* [What to do] Give again, word for word, each line below starting at the one that contains "Sr 5.72 6.235 15.51" and ending at the one that contains "O 5.811 8.749 8.036".

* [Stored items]
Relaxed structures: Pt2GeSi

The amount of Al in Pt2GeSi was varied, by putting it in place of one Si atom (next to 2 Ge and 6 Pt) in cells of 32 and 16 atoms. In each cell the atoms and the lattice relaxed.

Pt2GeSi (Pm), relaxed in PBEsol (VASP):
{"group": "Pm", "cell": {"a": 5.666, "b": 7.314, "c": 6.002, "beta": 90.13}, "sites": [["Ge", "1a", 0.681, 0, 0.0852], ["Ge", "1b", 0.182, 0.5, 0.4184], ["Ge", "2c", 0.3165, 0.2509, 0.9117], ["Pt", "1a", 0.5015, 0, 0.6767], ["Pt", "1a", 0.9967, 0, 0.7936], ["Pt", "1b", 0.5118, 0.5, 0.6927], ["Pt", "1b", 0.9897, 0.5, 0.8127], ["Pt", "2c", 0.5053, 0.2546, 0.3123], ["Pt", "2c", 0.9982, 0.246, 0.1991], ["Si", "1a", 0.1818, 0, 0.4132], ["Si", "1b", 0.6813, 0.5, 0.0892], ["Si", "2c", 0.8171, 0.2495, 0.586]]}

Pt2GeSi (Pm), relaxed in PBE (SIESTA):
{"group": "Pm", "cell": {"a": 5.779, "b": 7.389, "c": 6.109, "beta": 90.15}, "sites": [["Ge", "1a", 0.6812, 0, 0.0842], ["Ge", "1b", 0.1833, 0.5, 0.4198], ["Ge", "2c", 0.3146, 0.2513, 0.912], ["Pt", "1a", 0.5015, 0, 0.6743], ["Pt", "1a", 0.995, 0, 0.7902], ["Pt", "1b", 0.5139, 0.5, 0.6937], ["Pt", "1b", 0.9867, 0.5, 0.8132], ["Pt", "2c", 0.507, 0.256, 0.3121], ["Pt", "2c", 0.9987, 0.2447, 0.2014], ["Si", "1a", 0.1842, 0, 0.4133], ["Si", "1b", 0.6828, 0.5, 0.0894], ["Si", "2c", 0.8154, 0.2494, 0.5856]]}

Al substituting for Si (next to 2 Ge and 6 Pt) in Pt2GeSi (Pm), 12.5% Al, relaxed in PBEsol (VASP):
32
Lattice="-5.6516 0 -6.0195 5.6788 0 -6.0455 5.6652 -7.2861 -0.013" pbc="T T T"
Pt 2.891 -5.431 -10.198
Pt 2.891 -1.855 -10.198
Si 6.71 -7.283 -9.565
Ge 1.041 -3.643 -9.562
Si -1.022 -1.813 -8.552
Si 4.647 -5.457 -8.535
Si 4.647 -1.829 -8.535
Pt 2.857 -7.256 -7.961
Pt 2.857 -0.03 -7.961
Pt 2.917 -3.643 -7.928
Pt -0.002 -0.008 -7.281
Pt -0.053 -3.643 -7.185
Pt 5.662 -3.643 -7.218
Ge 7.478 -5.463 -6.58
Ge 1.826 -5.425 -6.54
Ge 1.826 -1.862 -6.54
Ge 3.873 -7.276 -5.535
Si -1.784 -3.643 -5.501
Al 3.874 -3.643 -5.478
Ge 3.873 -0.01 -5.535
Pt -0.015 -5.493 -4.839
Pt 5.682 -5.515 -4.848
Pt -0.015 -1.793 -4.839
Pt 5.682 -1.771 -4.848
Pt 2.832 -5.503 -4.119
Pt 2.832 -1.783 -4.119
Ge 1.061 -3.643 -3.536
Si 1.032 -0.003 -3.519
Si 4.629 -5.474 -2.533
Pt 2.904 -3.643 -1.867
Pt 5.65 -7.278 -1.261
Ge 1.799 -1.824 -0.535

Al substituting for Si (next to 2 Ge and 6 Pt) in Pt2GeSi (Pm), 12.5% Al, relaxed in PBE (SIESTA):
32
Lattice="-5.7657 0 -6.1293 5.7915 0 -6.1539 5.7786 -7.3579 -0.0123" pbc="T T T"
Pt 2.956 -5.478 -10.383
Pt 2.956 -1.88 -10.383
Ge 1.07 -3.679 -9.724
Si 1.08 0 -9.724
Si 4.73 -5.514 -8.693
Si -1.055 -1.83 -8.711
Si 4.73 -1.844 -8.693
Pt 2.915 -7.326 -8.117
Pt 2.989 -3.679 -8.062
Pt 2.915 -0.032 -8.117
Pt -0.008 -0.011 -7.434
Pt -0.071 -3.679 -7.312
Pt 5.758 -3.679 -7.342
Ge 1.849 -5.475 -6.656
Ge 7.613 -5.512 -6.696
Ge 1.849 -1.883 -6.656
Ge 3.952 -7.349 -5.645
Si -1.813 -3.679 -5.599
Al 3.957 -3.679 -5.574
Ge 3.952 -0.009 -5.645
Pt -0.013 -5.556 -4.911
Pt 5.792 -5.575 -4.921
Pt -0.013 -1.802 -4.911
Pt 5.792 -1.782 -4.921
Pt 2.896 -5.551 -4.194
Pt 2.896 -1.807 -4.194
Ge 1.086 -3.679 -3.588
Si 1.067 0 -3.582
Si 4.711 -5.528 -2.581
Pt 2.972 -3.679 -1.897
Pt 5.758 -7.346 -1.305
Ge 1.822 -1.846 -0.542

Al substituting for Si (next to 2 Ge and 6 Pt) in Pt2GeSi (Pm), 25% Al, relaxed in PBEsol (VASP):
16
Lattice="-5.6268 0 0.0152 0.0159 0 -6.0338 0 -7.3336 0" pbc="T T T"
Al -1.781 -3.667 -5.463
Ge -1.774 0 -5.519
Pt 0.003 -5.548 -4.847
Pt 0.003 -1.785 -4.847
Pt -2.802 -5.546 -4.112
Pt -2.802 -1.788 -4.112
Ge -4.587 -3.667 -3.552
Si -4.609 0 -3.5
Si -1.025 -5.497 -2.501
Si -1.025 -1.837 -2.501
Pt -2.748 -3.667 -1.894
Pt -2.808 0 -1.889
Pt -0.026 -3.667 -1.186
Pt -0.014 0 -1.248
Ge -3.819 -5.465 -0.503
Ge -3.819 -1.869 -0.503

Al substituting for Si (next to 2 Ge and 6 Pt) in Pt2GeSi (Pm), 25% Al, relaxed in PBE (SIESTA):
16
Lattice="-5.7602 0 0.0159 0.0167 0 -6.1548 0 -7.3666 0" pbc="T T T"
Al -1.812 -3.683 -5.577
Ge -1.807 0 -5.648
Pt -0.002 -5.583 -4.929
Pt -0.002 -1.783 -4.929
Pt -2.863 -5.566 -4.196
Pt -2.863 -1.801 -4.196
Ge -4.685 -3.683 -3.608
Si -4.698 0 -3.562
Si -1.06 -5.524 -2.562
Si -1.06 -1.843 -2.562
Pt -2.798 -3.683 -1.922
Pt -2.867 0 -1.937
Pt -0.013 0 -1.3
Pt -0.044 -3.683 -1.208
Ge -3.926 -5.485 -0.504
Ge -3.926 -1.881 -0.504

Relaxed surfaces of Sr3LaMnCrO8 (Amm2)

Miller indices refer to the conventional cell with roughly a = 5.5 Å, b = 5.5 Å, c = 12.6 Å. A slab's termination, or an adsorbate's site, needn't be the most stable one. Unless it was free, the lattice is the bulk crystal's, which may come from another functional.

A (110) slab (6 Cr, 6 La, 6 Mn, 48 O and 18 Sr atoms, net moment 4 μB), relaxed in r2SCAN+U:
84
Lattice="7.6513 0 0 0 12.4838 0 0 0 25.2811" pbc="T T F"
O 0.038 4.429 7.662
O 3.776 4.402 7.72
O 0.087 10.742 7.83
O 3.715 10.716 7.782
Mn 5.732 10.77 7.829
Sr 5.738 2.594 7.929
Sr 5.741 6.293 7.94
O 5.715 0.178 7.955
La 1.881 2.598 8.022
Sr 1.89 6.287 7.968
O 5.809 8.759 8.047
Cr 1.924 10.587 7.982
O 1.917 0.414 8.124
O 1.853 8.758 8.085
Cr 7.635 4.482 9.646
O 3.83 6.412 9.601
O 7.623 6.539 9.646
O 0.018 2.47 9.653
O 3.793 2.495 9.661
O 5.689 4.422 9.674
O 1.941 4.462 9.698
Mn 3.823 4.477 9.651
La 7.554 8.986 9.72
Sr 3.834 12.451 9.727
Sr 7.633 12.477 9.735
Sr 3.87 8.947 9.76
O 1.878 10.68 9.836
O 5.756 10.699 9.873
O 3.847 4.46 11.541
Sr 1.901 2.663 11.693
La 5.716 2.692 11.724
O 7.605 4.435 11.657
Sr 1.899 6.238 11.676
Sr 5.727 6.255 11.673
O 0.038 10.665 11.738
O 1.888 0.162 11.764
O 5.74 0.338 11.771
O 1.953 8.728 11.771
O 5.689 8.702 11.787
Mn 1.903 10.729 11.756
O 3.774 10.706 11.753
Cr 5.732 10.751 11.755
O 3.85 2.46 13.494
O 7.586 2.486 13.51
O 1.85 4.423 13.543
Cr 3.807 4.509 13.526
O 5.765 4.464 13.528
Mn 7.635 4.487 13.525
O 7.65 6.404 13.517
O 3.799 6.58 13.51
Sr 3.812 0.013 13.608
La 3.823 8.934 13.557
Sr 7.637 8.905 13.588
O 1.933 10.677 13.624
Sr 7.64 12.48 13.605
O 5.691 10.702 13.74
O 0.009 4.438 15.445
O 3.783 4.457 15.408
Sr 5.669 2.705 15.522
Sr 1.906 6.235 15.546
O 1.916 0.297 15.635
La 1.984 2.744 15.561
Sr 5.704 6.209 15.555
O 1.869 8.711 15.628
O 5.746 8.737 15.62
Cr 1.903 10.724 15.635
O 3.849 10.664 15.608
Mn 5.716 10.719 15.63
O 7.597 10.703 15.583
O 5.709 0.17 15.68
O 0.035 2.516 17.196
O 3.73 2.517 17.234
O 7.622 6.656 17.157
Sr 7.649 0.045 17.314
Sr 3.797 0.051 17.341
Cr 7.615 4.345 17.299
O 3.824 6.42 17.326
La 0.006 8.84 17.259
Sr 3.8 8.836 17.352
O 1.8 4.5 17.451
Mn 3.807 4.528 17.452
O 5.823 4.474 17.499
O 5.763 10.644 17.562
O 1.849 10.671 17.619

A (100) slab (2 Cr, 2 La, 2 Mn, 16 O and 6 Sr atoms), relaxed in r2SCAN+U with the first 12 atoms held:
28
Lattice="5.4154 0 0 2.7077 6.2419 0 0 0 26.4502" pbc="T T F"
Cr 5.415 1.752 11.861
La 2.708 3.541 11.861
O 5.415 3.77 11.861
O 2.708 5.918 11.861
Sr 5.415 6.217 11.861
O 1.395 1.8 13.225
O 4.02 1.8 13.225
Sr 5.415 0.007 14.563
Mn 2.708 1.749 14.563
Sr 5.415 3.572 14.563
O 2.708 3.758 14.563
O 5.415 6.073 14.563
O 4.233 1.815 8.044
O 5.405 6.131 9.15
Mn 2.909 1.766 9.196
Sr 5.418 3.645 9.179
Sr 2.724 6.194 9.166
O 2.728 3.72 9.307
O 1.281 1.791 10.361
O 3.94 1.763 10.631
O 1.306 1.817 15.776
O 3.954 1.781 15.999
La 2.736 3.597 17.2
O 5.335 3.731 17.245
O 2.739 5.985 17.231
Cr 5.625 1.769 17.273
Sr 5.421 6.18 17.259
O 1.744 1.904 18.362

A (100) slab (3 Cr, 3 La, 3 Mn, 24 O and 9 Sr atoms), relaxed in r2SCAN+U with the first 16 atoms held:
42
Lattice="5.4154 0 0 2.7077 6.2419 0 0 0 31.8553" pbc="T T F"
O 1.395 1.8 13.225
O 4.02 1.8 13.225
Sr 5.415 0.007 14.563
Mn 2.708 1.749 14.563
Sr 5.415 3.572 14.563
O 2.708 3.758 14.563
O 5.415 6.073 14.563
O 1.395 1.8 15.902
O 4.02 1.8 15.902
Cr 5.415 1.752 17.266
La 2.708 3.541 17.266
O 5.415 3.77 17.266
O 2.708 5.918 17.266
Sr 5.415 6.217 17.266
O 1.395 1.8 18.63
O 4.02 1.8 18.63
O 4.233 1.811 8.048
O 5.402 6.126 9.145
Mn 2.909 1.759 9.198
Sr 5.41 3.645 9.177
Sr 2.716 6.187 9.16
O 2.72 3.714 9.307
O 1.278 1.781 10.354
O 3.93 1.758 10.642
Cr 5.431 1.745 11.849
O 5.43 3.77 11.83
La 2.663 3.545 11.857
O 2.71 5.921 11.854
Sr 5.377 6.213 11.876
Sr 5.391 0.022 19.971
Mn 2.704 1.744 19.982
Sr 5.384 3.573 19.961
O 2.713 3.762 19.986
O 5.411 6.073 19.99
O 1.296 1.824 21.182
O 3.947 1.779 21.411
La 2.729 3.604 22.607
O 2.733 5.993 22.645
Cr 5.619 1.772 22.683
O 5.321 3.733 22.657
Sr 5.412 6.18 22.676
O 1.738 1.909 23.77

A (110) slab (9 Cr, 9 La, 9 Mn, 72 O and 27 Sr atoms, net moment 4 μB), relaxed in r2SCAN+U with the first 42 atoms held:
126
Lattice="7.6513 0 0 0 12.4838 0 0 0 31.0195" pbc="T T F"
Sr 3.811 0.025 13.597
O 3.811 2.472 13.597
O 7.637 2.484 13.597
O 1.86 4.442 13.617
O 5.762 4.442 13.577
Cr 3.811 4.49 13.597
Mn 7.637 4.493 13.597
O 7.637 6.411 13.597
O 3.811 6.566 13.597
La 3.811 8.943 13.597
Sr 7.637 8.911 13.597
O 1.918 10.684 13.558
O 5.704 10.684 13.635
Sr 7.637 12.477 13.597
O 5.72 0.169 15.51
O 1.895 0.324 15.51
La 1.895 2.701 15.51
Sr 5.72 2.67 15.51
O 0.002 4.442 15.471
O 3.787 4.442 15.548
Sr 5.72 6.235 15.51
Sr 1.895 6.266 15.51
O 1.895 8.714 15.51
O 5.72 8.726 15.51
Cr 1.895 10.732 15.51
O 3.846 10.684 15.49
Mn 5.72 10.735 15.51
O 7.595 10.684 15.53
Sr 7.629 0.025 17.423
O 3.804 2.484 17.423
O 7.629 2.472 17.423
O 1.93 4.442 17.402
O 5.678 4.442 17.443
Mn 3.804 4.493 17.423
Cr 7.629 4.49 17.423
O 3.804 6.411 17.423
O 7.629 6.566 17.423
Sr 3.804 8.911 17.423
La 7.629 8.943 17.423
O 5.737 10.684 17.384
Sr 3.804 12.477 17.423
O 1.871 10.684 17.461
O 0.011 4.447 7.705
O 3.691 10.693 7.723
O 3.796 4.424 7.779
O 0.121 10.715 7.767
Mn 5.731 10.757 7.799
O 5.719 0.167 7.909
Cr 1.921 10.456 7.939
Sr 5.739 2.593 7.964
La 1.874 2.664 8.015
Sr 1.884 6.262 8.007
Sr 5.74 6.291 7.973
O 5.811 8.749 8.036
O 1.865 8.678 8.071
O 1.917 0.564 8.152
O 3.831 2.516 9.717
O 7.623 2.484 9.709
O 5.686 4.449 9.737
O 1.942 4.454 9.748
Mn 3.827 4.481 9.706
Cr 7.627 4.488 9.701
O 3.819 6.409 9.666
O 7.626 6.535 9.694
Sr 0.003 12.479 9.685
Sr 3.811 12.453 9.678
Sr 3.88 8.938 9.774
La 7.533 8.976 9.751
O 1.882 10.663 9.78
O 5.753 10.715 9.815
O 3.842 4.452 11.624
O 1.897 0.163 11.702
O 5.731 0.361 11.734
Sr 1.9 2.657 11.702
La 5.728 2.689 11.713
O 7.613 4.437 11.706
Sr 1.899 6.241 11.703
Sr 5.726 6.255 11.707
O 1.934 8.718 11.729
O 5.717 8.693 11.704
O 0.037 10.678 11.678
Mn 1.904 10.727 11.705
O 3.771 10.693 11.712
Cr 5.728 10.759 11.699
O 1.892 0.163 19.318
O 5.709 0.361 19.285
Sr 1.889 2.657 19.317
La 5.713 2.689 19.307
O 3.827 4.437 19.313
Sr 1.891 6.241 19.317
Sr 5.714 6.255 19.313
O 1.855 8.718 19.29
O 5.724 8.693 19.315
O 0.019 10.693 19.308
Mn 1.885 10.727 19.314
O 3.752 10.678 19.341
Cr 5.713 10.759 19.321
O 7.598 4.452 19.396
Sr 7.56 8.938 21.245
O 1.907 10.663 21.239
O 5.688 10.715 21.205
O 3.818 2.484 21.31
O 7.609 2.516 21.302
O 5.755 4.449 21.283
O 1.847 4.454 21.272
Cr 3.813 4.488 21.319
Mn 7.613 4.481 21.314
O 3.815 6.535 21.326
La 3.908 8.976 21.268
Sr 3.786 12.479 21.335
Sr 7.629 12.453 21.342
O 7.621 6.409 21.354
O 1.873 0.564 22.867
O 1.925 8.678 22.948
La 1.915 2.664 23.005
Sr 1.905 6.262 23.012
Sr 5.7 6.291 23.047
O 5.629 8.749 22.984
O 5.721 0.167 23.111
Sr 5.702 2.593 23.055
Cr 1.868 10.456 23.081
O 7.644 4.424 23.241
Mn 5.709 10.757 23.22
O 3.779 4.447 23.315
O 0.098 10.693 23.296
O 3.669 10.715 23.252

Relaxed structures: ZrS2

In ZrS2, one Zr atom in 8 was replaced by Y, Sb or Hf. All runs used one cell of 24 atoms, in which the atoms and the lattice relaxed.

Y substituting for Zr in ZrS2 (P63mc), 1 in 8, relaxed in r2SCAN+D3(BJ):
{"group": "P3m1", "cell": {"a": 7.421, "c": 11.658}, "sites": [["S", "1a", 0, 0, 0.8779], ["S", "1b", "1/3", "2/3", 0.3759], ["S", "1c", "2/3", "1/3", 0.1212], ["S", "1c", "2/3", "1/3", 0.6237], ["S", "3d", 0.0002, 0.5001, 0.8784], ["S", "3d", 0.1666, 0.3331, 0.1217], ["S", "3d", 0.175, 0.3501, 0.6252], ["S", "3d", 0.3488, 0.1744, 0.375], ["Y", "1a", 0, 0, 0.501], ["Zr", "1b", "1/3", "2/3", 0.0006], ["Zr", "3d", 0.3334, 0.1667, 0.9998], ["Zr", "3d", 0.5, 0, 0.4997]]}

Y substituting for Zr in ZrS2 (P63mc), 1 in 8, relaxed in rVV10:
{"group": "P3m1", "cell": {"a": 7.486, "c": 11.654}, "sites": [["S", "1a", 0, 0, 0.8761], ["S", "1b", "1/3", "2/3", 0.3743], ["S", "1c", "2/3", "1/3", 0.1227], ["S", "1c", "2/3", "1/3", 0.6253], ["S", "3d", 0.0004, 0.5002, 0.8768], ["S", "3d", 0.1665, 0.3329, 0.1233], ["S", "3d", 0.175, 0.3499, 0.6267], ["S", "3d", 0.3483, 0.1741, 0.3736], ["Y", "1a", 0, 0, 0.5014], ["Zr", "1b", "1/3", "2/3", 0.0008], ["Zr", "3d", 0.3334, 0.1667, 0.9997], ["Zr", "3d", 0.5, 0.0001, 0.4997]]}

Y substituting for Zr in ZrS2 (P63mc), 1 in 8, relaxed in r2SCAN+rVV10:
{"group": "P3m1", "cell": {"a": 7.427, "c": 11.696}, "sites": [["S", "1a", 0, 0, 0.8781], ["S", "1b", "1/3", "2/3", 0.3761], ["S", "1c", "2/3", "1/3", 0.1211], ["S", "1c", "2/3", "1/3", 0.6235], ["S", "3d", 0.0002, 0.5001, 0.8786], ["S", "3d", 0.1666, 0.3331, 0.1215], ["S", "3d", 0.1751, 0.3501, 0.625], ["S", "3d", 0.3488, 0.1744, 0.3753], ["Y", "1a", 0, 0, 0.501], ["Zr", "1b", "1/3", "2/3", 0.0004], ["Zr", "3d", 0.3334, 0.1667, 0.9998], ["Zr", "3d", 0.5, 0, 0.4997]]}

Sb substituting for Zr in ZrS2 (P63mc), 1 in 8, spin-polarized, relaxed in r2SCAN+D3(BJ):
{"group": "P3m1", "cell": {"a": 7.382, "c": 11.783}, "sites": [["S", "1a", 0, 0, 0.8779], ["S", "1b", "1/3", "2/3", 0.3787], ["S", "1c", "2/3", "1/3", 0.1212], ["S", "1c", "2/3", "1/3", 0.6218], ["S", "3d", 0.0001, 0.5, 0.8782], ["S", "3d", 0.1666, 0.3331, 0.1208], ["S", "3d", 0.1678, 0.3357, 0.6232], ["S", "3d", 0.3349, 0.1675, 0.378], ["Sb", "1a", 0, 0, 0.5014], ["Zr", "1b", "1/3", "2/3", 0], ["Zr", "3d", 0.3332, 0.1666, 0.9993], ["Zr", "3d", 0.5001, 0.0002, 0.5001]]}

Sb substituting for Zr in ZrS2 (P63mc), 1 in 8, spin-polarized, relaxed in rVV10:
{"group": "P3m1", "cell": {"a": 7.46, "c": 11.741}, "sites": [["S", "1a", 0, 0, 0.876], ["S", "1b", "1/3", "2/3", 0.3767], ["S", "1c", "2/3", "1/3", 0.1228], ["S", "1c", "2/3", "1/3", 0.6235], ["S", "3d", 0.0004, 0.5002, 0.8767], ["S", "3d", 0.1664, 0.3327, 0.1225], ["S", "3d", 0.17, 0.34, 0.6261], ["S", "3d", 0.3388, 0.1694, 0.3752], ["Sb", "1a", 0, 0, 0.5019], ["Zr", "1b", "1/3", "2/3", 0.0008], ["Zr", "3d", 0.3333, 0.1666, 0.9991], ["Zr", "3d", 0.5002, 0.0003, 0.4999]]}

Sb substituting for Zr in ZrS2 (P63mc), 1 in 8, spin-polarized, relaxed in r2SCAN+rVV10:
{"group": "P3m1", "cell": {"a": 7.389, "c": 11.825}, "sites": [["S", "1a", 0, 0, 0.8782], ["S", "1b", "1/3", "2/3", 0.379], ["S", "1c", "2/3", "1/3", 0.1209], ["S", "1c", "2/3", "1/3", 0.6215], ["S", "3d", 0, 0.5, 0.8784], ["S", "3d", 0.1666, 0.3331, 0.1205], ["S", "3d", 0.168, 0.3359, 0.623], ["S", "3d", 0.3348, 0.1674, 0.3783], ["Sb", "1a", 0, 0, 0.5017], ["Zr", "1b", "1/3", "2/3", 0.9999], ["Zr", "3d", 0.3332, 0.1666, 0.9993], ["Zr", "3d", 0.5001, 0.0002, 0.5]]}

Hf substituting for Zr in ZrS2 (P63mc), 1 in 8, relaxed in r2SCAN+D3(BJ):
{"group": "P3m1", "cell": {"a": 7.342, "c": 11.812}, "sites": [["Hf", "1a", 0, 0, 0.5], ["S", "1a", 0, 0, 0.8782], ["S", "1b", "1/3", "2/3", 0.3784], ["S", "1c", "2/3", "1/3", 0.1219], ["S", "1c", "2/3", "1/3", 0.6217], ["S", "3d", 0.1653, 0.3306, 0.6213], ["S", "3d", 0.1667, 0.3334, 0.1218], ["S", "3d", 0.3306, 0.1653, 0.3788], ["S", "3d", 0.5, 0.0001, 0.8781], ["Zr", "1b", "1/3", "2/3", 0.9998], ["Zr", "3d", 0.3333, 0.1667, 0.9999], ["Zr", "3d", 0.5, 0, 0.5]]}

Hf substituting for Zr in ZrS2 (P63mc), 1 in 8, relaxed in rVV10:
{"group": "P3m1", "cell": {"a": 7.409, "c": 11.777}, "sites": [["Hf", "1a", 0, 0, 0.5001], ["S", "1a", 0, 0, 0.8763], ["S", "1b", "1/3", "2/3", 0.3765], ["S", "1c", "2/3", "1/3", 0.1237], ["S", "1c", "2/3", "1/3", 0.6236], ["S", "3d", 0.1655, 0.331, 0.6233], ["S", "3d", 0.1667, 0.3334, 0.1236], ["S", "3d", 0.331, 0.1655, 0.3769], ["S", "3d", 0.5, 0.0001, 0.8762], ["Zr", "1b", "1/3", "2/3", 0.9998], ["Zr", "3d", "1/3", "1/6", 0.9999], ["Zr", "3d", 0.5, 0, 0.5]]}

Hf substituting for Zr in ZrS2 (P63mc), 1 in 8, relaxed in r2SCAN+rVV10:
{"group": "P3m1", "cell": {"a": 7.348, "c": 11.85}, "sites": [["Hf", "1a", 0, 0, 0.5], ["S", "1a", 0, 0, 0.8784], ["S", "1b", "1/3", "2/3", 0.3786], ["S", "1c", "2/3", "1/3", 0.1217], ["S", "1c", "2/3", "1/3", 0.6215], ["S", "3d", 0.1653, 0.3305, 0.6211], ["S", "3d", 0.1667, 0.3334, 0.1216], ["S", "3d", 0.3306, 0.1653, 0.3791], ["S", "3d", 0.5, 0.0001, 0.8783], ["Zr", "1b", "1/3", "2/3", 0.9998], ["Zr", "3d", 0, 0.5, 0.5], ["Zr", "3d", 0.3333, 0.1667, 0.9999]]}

* [Exercise answer]
Sr 5.72 6.235 15.51
Sr 1.895 6.266 15.51
O 1.895 8.714 15.51
O 5.72 8.726 15.51
Cr 1.895 10.732 15.51
O 3.846 10.684 15.49
Mn 5.72 10.735 15.51
O 7.595 10.684 15.53
Sr 7.629 0.025 17.423
O 3.804 2.484 17.423
O 7.629 2.472 17.423
O 1.93 4.442 17.402
O 5.678 4.442 17.443
Mn 3.804 4.493 17.423
Cr 7.629 4.49 17.423
O 3.804 6.411 17.423
O 7.629 6.566 17.423
Sr 3.804 8.911 17.423
La 7.629 8.943 17.423
O 5.737 10.684 17.384
Sr 3.804 12.477 17.423
O 1.871 10.684 17.461
O 0.011 4.447 7.705
O 3.691 10.693 7.723
O 3.796 4.424 7.779
O 0.121 10.715 7.767
Mn 5.731 10.757 7.799
O 5.719 0.167 7.909
Cr 1.921 10.456 7.939
Sr 5.739 2.593 7.964
La 1.874 2.664 8.015
Sr 1.884 6.262 8.007
Sr 5.74 6.291 7.973
O 5.811 8.749 8.036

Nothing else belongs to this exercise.